Classes at Monash are aimed at beginners at the start of the year, but we welcome new students at any time of the year. As students progress the classes become more advanced. During your first few lessons you will be taught basic concepts involving posture, controlling energy flow (rolling and attacking) and interacting with other students. For safety reasons, you must watch an Aikido class before participating.
Instructors and Affiliation
The instructors at Monash are provided through Aiki-Kai Australia, founded in 1965 by the late Seiichi Sugano Shihan who passed away in 2010. His senior students carry on his legacy in Australia and around the world.
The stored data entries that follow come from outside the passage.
First-principles data

D019 Ti3Al, P = 4.5 GPa
functional: PBEsol
relative volume variation: -3.389 %

TiH2 in I4/mmm, on the lattice of HfH2
functional: PBEsol
B0: 63 GPa
expt.: TiH2 (I4/mmm): bulk modulus 142 GPa (powder, synchrotron X-ray diffraction to 90 GPa)

half-Heusler ZrCoSb
functional: LDA
heat of formation: -0.80 eV/atom

tetragonal TiZr3N4 in I4/mmm
functional: r2SCAN
theoretical bandgap energy: 0.00 eV

trigonal InAl2P3 in P3m1, constrained to the GaAl2P3 lattice
functional: PBEsol+D3(BJ)
theoretical bandgap energy: 0.88 eV

rhombohedral KO3Br in R3m, biaxial ε∥ = +1.2%, (0001) plane
functional: r2SCAN
volume: 16.9 Å3/atom
expt.: unstrained KO3Br (R3m): volume 16.95 Å³/atom (diffraction)

rhombohedral GeTe
functional: PBEsol
reciprocal of the direction-averaged inverse hole effective mass: 0.123 m0
GH: 33.27 GPa
Hill-averaged Young's modulus: 79.73 GPa
C11: 106.3 GPa
C12: 18.60 GPa
expt.: hole mass 0.3 m_e (2e+20 carriers per cm³, density-of-states), shear modulus 23.4 GPa (ultrasonic pulse-echo time of flight), Young's modulus 58.5 GPa (rhombohedral, ceramic, 300 K, derived from ultrasonic sound velocities)

tetragonal Ga2AlAs2Sb in I-4m2
functional: r2SCAN
lattice parameter a: 4.128 Å
lattice constant c: 17.43 Å
mass per unit volume: 4.897 g/cm³
average nearest-neighbor distance: 2.504 Å

rock-salt SrSe in Fm-3m, at 4 GPa
functional: PET-OMat-S (machine-learned potential)
average κL at 300 K: 20.93 W/m-K
κl,avg (300 K, no isotope scattering): 22.45 W/m-K

tetragonal ZrVN in P4/nmm
functional: PBEsol
C33: 444.9 GPa
C44: 126.8 GPa
Drude plasma energy ħω_p averaged over directions: 4.967 eV
bare in-plane plasma frequency ωp,ab: 4.996 eV
intraband plasma frequency ωp (E ∥ c): 4.908 eV
bulk resistivity × MFP, directional mean: 11.47 10⁻¹⁶ Ω m²

CaF2-type CoSi2, +1% [110] uniaxial strain
functional: PET-MAD-S 1.6 (machine-learned potential)
volume: 12.5 Å3/atom
expt.: unstrained CoSi2 (Fm-3m): volume 12.87 Å³/atom (diffraction)

Cd2SSe in P-4m2
functional: PBEsol
reciprocal of the direction-averaged inverse hole effective mass: 0.206 m0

With r2SCAN+rVV10, we obtain for a two-dimensional structure of Zr2Sn2S7Se in Pm, monoclinic (2 layers) a CBM effective mass of 0.38 m_0.
Calculations on Pb2SnS2Se in P-3m1, trigonal with r2SCAN+rVV10 (remark: doubtful: the gap is so narrow that the bands may be inverted) yield a CBM effective mass of 0.12 m_0.
With DFT (PBEsol), we obtain for Rb2KV3Cl18 in Imm2, orthorhombic (remark: doubtful) a CBM effective mass of 1.73 m_0.
Calculations on Cd2Zn3S4Se in I-4m2, tetragonal with AM05 yield a CBM effective mass of 0.14 m_0.
With DFT-LDA, we obtain for KHg2AlS4 in I222, orthorhombic a CBM effective mass of 0.27 m_0.
Calculations on a two-dimensional structure of AgInP2Se6 in P-31c, trigonal (1 layer) with rVV10 yield a CBM effective mass of 0.20 m_0.
With r2SCAN+rVV10, we obtain for Sn3ZnO4 in Pm a CBM effective mass of 0.30 m_0.
Calculations on Pb2Sn2SeS2Te in Amm2, orthorhombic with TASK yield a CBM effective mass of 0.25 m_0.
With N12-SX, we obtain for SrCaAg2O4 in P-1 a CBM effective mass of 0.41 m_0.
With HISS, we obtain for a two-dimensional structure of As2S2Se in P2_1/c, monoclinic (2 layers) a CBM effective mass of 0.92 m_0.
With optB88-vdW, we obtain for LaHS2 in P2_1/m, monoclinic a CBM effective mass of 1.80 m_0.
Calculations on In4AlAs5 in I-4, tetragonal with r2SCAN+rVV10 yield a CBM effective mass of 0.04 m_0.
With DFT (PBEsol), we obtain for SrSiAs2 in I-42d, tetragonal a CBM effective mass of 0.37 m_0.
With WC, we obtain for KAuCl2 in C2/m a CBM effective mass of 0.71 m_0.
With MS0, we obtain for RbK2H2F in I4/mmm a CBM effective mass of 0.85 m_0.
Calculations on a two-dimensional structure of ScSCl in Pmmn, orthorhombic (3 layers) with r2SCAN+D3(BJ) (remark: doubtful) yield a CBM effective mass of 1.36 m_0.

First-principles data

With BEEF-vdW on rev-vdW-DF2 geometries, we obtain for an ordered monolayer of the thiol C18H38S (R-SH → RS* + H*, R = octadecyl, H* on a surface anion) on bare rutile TiO2(110) (remark: this kind of calculation missed its lab check; sensitive to the slab's thickness; at one density or more, not every molecule is bonded to the surface; at one density or more, protons moved, so the layer isn't quite the equation's product) a most favourable monolayer density in terms of energy per molecule (of 2.61, 3.49 and 5.23) of 2.61 molecules/nm².
With BEEF-vdW on rev-vdW-DF2 geometries, we obtain for an ordered monolayer of the thiol C4H10S (R-SH → RS* + ½ H2, R = butyl) on unmodified nickel (111) (remark: this kind of calculation missed its lab check) a most favourable monolayer density in terms of energy per molecule (of 3.85, 4.81 and 5.5) of 4.81 molecules/nm².
Calculations on an ordered monolayer of the sulfonic acid C8H18O3S (R-SO3H → RSO3* + H*, R = octyl, H* on a surface anion) on bare monoclinic HfO2(-111) with BEEF-vdW on rev-vdW-DF2 geometries (remark: this kind of calculation missed its lab check) yield an optimal packing density in terms of energy per molecule, comparing 2.29 and 4.58 of 2.29 molecules/nm².
With rev-vdW-DF2, we obtain for an ordered monolayer of the thiol C2H6S (R-SH → RS* + H*, R = ethyl, H* on a surface anion) on adsorbate-free monoclinic ZrO2(-111) surface (remark: this kind of calculation missed its lab check; at one density or more, protons moved, so the layer isn't quite the equation's product) an optimal packing density in terms of energy per molecule, comparing 2.25 and 4.51 of 2.25 molecules/nm².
SevenNet-l3i5+D3(BJ) (machine-learned potential) gives a (001)-oriented rutile titanium(IV) oxide surface [P42/mnm] (7.4 Å film) a surface energy of 1.9 J/m^2. Experiment gives TiO2 (rutile, P42/mnm) a mean surface energy of 2.2 J/m² (anhydrous surface).
rigid-ion Morse (force field) gives the (010) surface of MgZn2O3 [Imm2] (19.4 Å film) a surface energy of 1.3 J/m^2.
SevenNet-0 (machine-learned potential) gives a (100)-oriented Al4CuRu surface [I422] (12.0 Å film) a surface energy of 1.3 J/m^2.
r2SCAN+rVV10 predicts that a (100)-oriented CoGeIrSi surface [P21] (13.8 Å film) (remark: doubtful: it includes the strain energy of another functional's geometry) has a surface energy of 2.0 J/m^2.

Aiki‑Kai Australia operates in all states and territories and runs classes throughout Melbourne and Australia. We strongly encourage students to train at other venues and attend special training events. For insurance purposes, we are required that all students are members of Aiki-Kai Australia. To help with this, we have arranged a special rate for full- or part-time students attending Monash University. This is $48 for six months. Classes at Monash count towards requirements for gradings, held four times a year in Victoria. Club members must arrange their own Aiki‑Kai Australia membership.
The instructors at Monash University have First Aid qualifications.
What is Aikido?
Aikido is a modern Japanese martial art developed by Morihei Ueshiba. Based on his rigorous training in traditional Japanese martial arts, he spent his life developing the art as a means of refining and uplifting the human spirit.
Aikido is an effective martial art whose essence goes beyond the resolution of physical conflicts. Aikido uses circular flowing movements originating from a relaxed body and a fully focused mind. Regular practice brings a feeling of well-being and self-confidence that carries over into every aspect of daily life.
Aikido uses repeated practice of various techniques in its physical training. With time, rational and unforced movements flow naturally from within the body. The trainee practises ways to control aggression without causing harm or injury. Aikido has no competitive matches as a natural result of this basic philosophy. Since winning and losing are never a concern, trainees can dedicate their efforts to mutual goals. It is thus possible for men, women and children of all ages to pursue the path of budo that is the heart of Aikido. Each student trains and progresses at their own pace; finding harmony within their own personal development.